■ PROVIDED PASSAGE ■
=== Begin Enclosure ===
Solving for Electric Field with Gauss' Law

[robert25pl]

I have to find the electric field everywhere using Gauss’ law in differential form. Charge density is $$\rho = \rho_{0}r^{3}$$ for a<r<b and 0 otherwise in spherical symmetry and then in cylindrical coordinates

$$\nabla \cdot D=\rho$$
I have look for D and then just get E = D/epsilon. D is where I need help. Thanks

 

[marlon]

Well, just apply Gauss' law on a sphere and on a cilinder. this should not be that difficult. You don't need this D. You will only need to be careful when the radial coordinate r is inside the sphere or cilinder. However, you have been given a charge density, so that is no problem.

What have you done so far ?

marlon

Just as an example : Suppose you have a sphere of radius a in which there is an uniform chargedensity. The total charge Q is then equal to $$\frac{4 \pi a^3}{3} \rho$$ Then Gauss's law says : $$E 4 \pi r^2 = \epsilon_0 Q$$

This yields the electric field at distance r from the center of the sphere. Keep in mind that r must be BIGGER then a in this case

 

[robert25pl]

So for $$0\leq r\leq a$$ Qencl=0

for $$a < r \leq b$$

Qencl = $$\int_{a}^{r} \rho dv$$


for r>b
Qencl = $$\int_{a}^{b} \rho dv$$
and I just have to solve that,
Is this ok?

so for cylindrical I have to used 2pi*r*L

 

[GCT]

It's $$E 4 \pi r^2 =~electric~flux~=~EA= \frac{q}{\epsilon_0}$$


I'm sure you can take it from here

 

[robert25pl]

To get E I just have to solve Q and substitute to the equation.
But isn't D = epsilon*E and I can get E from that
=== End Enclosure ===
■ PROBLEM REQUIREMENTS ■
In the forum thread on finding an electric field with Gauss' law, what charge density does the first post give for a<r<b?

■ RECORDED DATA ■
=== Begin Enclosure ===
DFT results

Q: What does anisotropic Eliashberg theory in r2SCAN give for Nb3S4 (P6_3/m) (spin-orbit: if heavy)?
A: The r2SCAN superconducting critical temperature from the anisotropic Eliashberg equations with any spin–orbit coupling (SOC) correction applied is 8.8 K.

Task: estimate the r²SCAN result for LaMg9Pd2 (I4_1/amd).
Answer: volume per atom 21.5 Å³ per atom

Task: estimate the r²SCAN result for the SrNi2Ge (11-24) surface (P6_3/mmc) (non-spin-polarized).
Answer: vacuum work function 3.28 eV

Q: What does G0W0 from r2SCAN give for ZnAl2GeAs4 (I-42m) (start: r²SCAN)?
A: The minimum direct gap from r²SCAN-based G₀W₀ is 1.95 eV and the energy of the minimum direct gap above E_g in r²SCAN-based G₀W₀ is 0.19 eV.

Q: What does Boltzmann equation in r2SCAN+rVV10 give for HfAs2S2 (P-3m1)?
A: The fraction of the phonon thermal conductivity carried by interband tunneling at 300 K (r2SCAN BTE) is 0.00 % and the mean relative phonon linewidth at 300 K (dispersion-corrected r2SCAN) is 1.5 %.

Task: estimate the r²SCAN result for BeSiP2 (P-4m2).
Answer: volume per atom 16.6 Å³ per atom

Task: estimate the HSE06 with spin-orbit coupling result for MoPt3Sb12 (R-3).
Answer: HSE06+SOC band gap 0.00 eV, E_inv (HSE06, negative for inverted bands) -0.24 eV and HSE06 topologically non-trivial gap 0.00 eV

Q: What does r²SCAN give for Cs2ZnSn (Cmcm) (temperature: 300)?
A: The largest principal value of the r2SCAN BTE lattice thermal conductivity tensor at 300 K is 0.57 W/mK, the directionally averaged lattice thermal conductivity κ_l at 300 K for a monoisotopic composition (Peierls–Boltzmann equation, r2SCAN) is 0.52 W/mK, the Γ_4ph/Γ_total of heat-carrying phonons at 300 K (r2SCAN, BTE) is 17.0 %, the phonon mean free path at which the normalized cumulative κ_L reaches 0.5 (BTE with r2SCAN, T = 300 K) is 6.0 nm, the κ_lat along the a axis at 300 K from the phonon Boltzmann equation in r2SCAN is 0.55 W/mK and the lattice contribution to the thermal conductivity along b at 300 K (Boltzmann transport, r2SCAN meta-GGA) is 0.43 W/mK.

Task: estimate the r²SCAN result for ZnIn2SnO6 (R3).
Answer: net magnetic moment μ 0.00 μ_B/atom

Task: estimate the r²SCAN result for YAg3OBr4 (P4/nmm).
Answer: D_calc 5.99 g/cm3, formation energy with respect to competing phases 19 meV per atom and cohesive energy 3.68 eV atom⁻¹

Q: What does r2SCAN+D4, for the best-conducting or the mean polarisation give for Y2NCl2 (P-3m1)?
A: The photon energy for an interband contribution of 1 to the imaginary permittivity (light polarized along the best-conducting direction or polarization-averaged) is 1.23 eV and the energy of the first plasmon for the polarisation of highest conductivity or averaged over polarisations is 2.06 eV.

Q: What does r²SCAN give for the Na4Cl (01-12) surface (R-3m)?
A: The vacuum work function is 2.58 eV.

Q: What does GGA-PBEsol give for Mg12Se2S21 (P3)?
A: The D_calc is 2.80 g/cm3 and the formation energy with respect to competing phases is 49 meV per atom.

Q: What does r²SCAN give for LiMg2B4 (R-3m) (spin-orbit: if heavy)?
A: The logarithmic moment ω_log of the Eliashberg spectral function at the r2SCAN level, after any spin-orbit correction is 51.7 meV, the clean-limit London penetration depth (r2SCAN, with any spin-orbit correction) is 43 nm, the clean-limit coherence length (r2SCAN, with any SOC correction) is 55 nm, the r2SCAN Fermi-surface spread of the superconducting gap Δ_k, including any spin-orbit correction is 226 % and the r2SCAN λ⟨ω²⟩ with spin-orbit correction where applied is 2398 meV².

Q: What does r2SCAN+rVV10 give for Be3TeSe2 (Cc)?
A: The modulus of rigidity is 51 GPa and the Young's modulus is 125 GPa.

Task: estimate the r²SCAN result for the Y2AsN (10-14) surface (R-3m).
Answer: vacuum work function 3.59 eV

Task: estimate the GGA-PBEsol result for the (11-26) surface of SrNi2As (R-3m) (no spin).
Answer: γ_surf 1.08 J m⁻²

Q: What does r2SCAN+U give for Na6Cu3Ti2GeO12 (C2/m)?
A: The frequency of the lowest Γ-point optical mode is 129 1/cm.

Task: estimate the r2SCAN+U+rVV10 result for V2O5 (C2/m) (temperature: 300).
Answer: r²SCAN+U Boltzmann transport lattice thermal conductivity κ_lat along [001] at 300 K 3.96 W/mK
As measured, V2O5 (Pmmn) has a thermal conductivity of 4.4 W/(m K) (298 K).

Q: What does r²SCAN give for the (11-2) surface of La5Sn2O12 (C2/m)?
A: The γ_surf is 0.69 J m⁻².

Task: estimate the r2SCAN+rVV10 result for Tb4FeCr3O12 (P-1) (remark: 4f moments left out).
Answer: maximum local moment m_max 3.85 Bohr magnetons, J_s 0.11 T and E(lowest non-FM order) − E(FM) -60 meV per magnetic atom

Q: What does r²SCAN give for the (110) surface of ZnTa2O6 (P42/mnm)?
A: The γ_surf is 0.94 J m⁻².

Q: What does HSE give for SrMgZnTeO6 (P-3)?
A: The calculated direct gap E_g^dir is 4.49 eV.

Q: What does r2SCAN+rVV10 give for In2SbTe (R-3m)?
A: The D_calc is 6.97 g/cm3, the formation energy with respect to competing phases is 67 meV per atom, the cohesive energy is 2.90 eV atom⁻¹ and the total DOS at the Fermi energy is 0.24 per eV per atom.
=== End Enclosure ===
■ YOUR SOLUTION ■
$$\rho = \rho_{0}r^{3}$$